The Indonesian pole-and-line fishery in totality is one of the largest in the developing world, but has decreased due to adverse economic factors and technological advances. Total catches in 2014 were 166,081 tonnes, of which 165,778 tonnes were tuna species. Pole-and-line fishing is considered as the most sustainable way of catching tuna. The Indonesian pole-and-line fishery for skipjack tuna and yellowfin tuna is currently engaged in a Fishery Improvement Project (FIP). The FIP is lead by the NGO International Pole-and-Line Foundation (IPNLF), the industry organisation Indonesian Pole- and-Line and Handline Association (AP2HI) and the NGO Anova Fishing Living/MDPI. The last two parties are increasingly representing the interest of local pole-and-line fishermen.

Keep in mind that Indonesian fishery data is generally perceived as inaccurate and that these numbers below should be considered as approximations.

Key features
Number of boats


Type of fishing

Artisanal, but increasingly industrial

Fishing areas

FAO 71 (Western Central Pacific Ocean)

Target species

Skipjack tuna, yellowfin tuna, frigate tuna and kawa kawa

Landing areas

North Maluku, North and South-East Sulawesi, East-Nusa Tengara

Potential risks
  • Safety on board
  • Post-harvest loses
  • Traceability of products

Fleet and boat characteristics

Pole-and-line vessels vary in size ranging from 5 GT to up to 30 GT. Vessels ranging from 20-30 GT are locally called ‘huhate’ and vessels ranging from 5-15 GT are known as ‘funai’. The fishing power of one huhate is on average equivalent to about two funai. In 2014 the number of pole and line units were 3,932, with 76 vessel licenses (Fishery Yearbook 2015, DGCF). A fishing unit is a combination of boats and gear. When a fishing boat deploys two different gears over the course of a year, its fishery unit is listed as two. The IPNLF (2012) estimated that there were around 232 larger pole-and-line vessels (huhate) operating in Indonesia in 2007.

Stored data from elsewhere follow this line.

DFT results

Experiment gives FeTaO4 (P42/mnm) an ordered moment of 2.96 μB (for Fe, 77 K).
Q: What does SOGGA11-X give for FeTaO4 (iron(III) tantalate) [F222]?
A: The largest on-site spin moment is 4.263 Bohr magnetons.

Task: estimate the evGW@r²SCAN result for Ba4SbCl5 [Immm].
Answer: calculated bandgap energy 3.11 eV

Task: estimate the WC result for La3SbBiAs [C2/c].
Answer: E_f -1.27 eV per atom

Q: What does hybrid DFT (HSE06) give for CsK2OI [P4/mmm]?
A: The calculated bandgap energy is 1.63 eV.

Task: estimate the DFT (PBEsol) result for BaCaCdSe3 [Cmcm] (on the lattice of BaCaCdS3) (remark: without LO-TO splitting).
Answer: highest Γ-point phonon frequency 253 cm^-1

Q: What does DFT (PBEsol) give for Pt3AuAl8 [Pm-3m]?
A: The volume per atom is 17.3 Å^3/atom.

Task: estimate the hybrid DFT (HSE06) result for Ga4BP4Sb [R3m] (at 9 GPa).
Answer: calculated bandgap energy 0.00 eV

Task: estimate the DFT (PBEsol) result for BaCa2I6 [P-31m].
Answer: volume per atom 44.0 Å^3/atom

Q: What does MACE-MPA-0 (machine-learned potential) give for MnP-type nickel monosilicide [Pnma] (+1.5% uniaxial strain along [010])?
A: The E_strained − E_unstrained is 0.467 meV per atom and the uniaxial stress σ (positive in tension) is 0.816 GPa.

Q: What does DFT (r2SCAN) give for Si3C [Imm2]?
A: The lowest zone-center optical phonon frequency (negative if imaginary) is 75.48 cm^-1.

Task: estimate the PET-OMat-S (machine-learned potential) result for MgTlAsCl6 [P312].
Answer: lowest zone-center optical phonon frequency (negative if imaginary) 33.45 cm^-1

Q: What does DFT (r2SCAN) give for Cs2Rb2MgCd3P4 [Fmm2] (remark: doubtful)?
A: The average ε_∞ is 6.938 and the orientationally averaged refractive index in the long-wavelength limit is 2.634.

Task: estimate the PET-OMat-S (machine-learned potential) result for LiMoOsAl [F-43m] (+1.2% biaxial strain in the (001) plane) (remark: without LO-TO splitting).
Answer: highest Γ-point phonon frequency 460 cm^-1

Task: estimate the DFT (LDA) result for MgSnSb2 [I-42d].
Answer: volume per atom 33.2 Å^3/atom

Task: estimate the DFT (PBEsol) result for HfTa2Ru3 [P4/mmm] (remark: doubtful: the cell is unstable against strain in DFT).
Answer: c11 236.4 GPa, c12 292.9 GPa, c13 212.9 GPa, c33 327.4 GPa and c44 83.02 GPa

Task: estimate the PET-MAD-S 1.6 (machine-learned potential) result for Ge4Sn2S4TeSe [Cm] (-1.5% biaxial strain in the (001) plane) (remark: doubtful: it relaxed to a cell whose proportions differ from the given one's by over 8%).
Answer: volume per atom 24.1 Å^3/atom

Task: estimate the MACE-MPA-0 (machine-learned potential) result for YRh2GeAs [I4mm].
Answer: c44 29.39 GPa, Poisson's ratio from the Hill-averaged bulk and shear moduli 0.346, longitudinal sound velocity v_l (polycrystalline) 4.678 km/s, isotropic aggregate V_S 2.268 km/s and Debye temperature derived from elastic moduli 290.9 K

Task: estimate the DFT (PBEsol) result for BaAg2SiSe4 [I222] (remark: doubtful: the gap is so narrow that the bands may be inverted).
Answer: direction-averaged hole mass m_h (harmonic mean) 0.301 m_0

Task: estimate the DFT (PBEsol) result for SbGaSO6 [P312].
Answer: direction-averaged hole mass m_h (harmonic mean) 0.483 m_0, Voigt–Reuss–Hill shear modulus 53.17 GPa, VRH Young's modulus 144.1 GPa, c11 283.9 GPa and c12 179.7 GPa

Q: What does HSE12s give for BaLaO [P4/nmm]?
A: The volume per atom is 40.2 Å^3/atom.

Q: What does N12 give for RbHgAlF6 [P312]?
A: The lowest zone-center optical phonon frequency (negative if imaginary) is 54.47 cm^-1.

Task: estimate the hybrid DFT (HSE06) result for Cs4NaLi3Se4 [I-42m] (remark: doubtful: it includes the strain energy of another functional's geometry).
Answer: CsNaSe–CsLiSe mixing energy (P4/nmm endmembers as reference) 11.03 meV per atom

Task: estimate the HSE12 result for MoInO4 [I4_1md].
Answer: volume per atom 12.0 Å^3/atom

Task: estimate the HSEsol result for Pb4SSe3 [R3m].
Answer: calculated E_g (direct) 1.871 eV

Q: What does DFT (LDA) give for Ti3TeSe5 [P31m] (remark: doubtful: it includes the strain energy of another functional's geometry)?
A: The TiTe2–TiSe2 mixing energy (P-3m1 endmembers as reference) is 3.675 meV per atom.

Task: estimate the DFT (PBEsol) result for CaNiO2 [Cmcm].
Answer: E_f -1.91 eV per atom

Task: estimate the r²SCAN-L result for MgTa2Zr [P4mm].
Answer: calculated bandgap energy 0.00 eV

Task: estimate the r²SCAN+D3(BJ)-ATM+SOC result for TaNb3Au2 [Amm2].
Answer: electronic density of states near the Fermi level (within about 0.2 eV) 0.591 states/eV per atom

Q: What does DFT (PBEsol) give for Ir2RhAl3 [Cmmm] (+2% biaxial strain in the (001) plane)?
A: The electronic density of states near the Fermi level (within about 0.2 eV) is 0.381 states/eV per atom, the E_strained − E_unstrained is 12.48 meV per atom and the average of the two in-plane principal stresses (tension taken as positive) is 7.197 GPa.

Q: What does PET-OMAD-S (machine-learned potential) give for Ti2TaAl3 [Cmmm]?
A: The Voigt–Reuss–Hill shear modulus is 70.66 GPa, the VRH Young's modulus is 177.0 GPa, the Poisson's ratio from the Hill-averaged bulk and shear moduli is 0.253, the longitudinal sound velocity v_l (polycrystalline) is 5.854 km/s, the isotropic aggregate V_S is 3.369 km/s and the Debye temperature derived from elastic moduli is 443.0 K.

Task: estimate the DFT (r2SCAN) result for CsKH2I4 [I422].
Answer: E_f -0.99 eV per atom

Task: estimate the GAM result for Mg2GeSiN4 [I-4].
Answer: lowest zone-center optical phonon frequency (negative if imaginary) 270.6 cm^-1, average ε_∞ 4.559, orientationally averaged refractive index in the long-wavelength limit 2.135 and signed birefringence (n_ε − n_ω) 0.075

Most of the pole-and-line vessels use shaved ice to preserve their catches. No pre-processing, such as gutting and beheading, is done on board. Vessels can be owned by individual fishermen, funded by or be part of processing companies or rented out by middlemen.

Fishing method

When a school of fish is located live bait fish is taken from water tanks located on deck and chummed in the water near the vessel, creating feeding frenzy in the school of tuna. Fishermen with fishing poles, position themselves along the board, aft side or all around the vessel and swing the fish on board that snap at the hooks in their feeding frenzy. After the fish is swung on deck it is easily removed from the barbless hook. This fish are stored in a cold storage department.

Target species

The tuna species caught by pole and line fishing are skipjack tuna, yellowfin tuna, frigate tuna and kawa kawa.

Fishing areas

Pole-and-line vessels predominantly operate in the Western Central Pacific Ocean (FAO 71).

Landing areas

The main landing areas for pole-and-line fishermen are in eastern provinces, like North Maluku (AFP Ternate), Maluku (AFP Ambon), North Sulawesi (OFP Bitung), East-Nusa Tengara (CFP Tenau Kupang) and South East Sulawesi (OFP Kendari).


Tuna is a seasonal and migratory species. High season for catching tuna in the Pacific Ocean are from March to October, with peak catches in March to August (WCFPC, 2009).

Stock status

Skipjack tuna stock in the Pacific are at low risk, as stock biomass is well above levels necessary to produce the maximum sustainable yield (RASS, 2016). Yellowfin tuna stocks in the Pacific were in 2011 not in an overfished state and overfishing did not occur (SFP, 2011). Current stock status of yellowfin tuna or the stocks of the other species is unknown.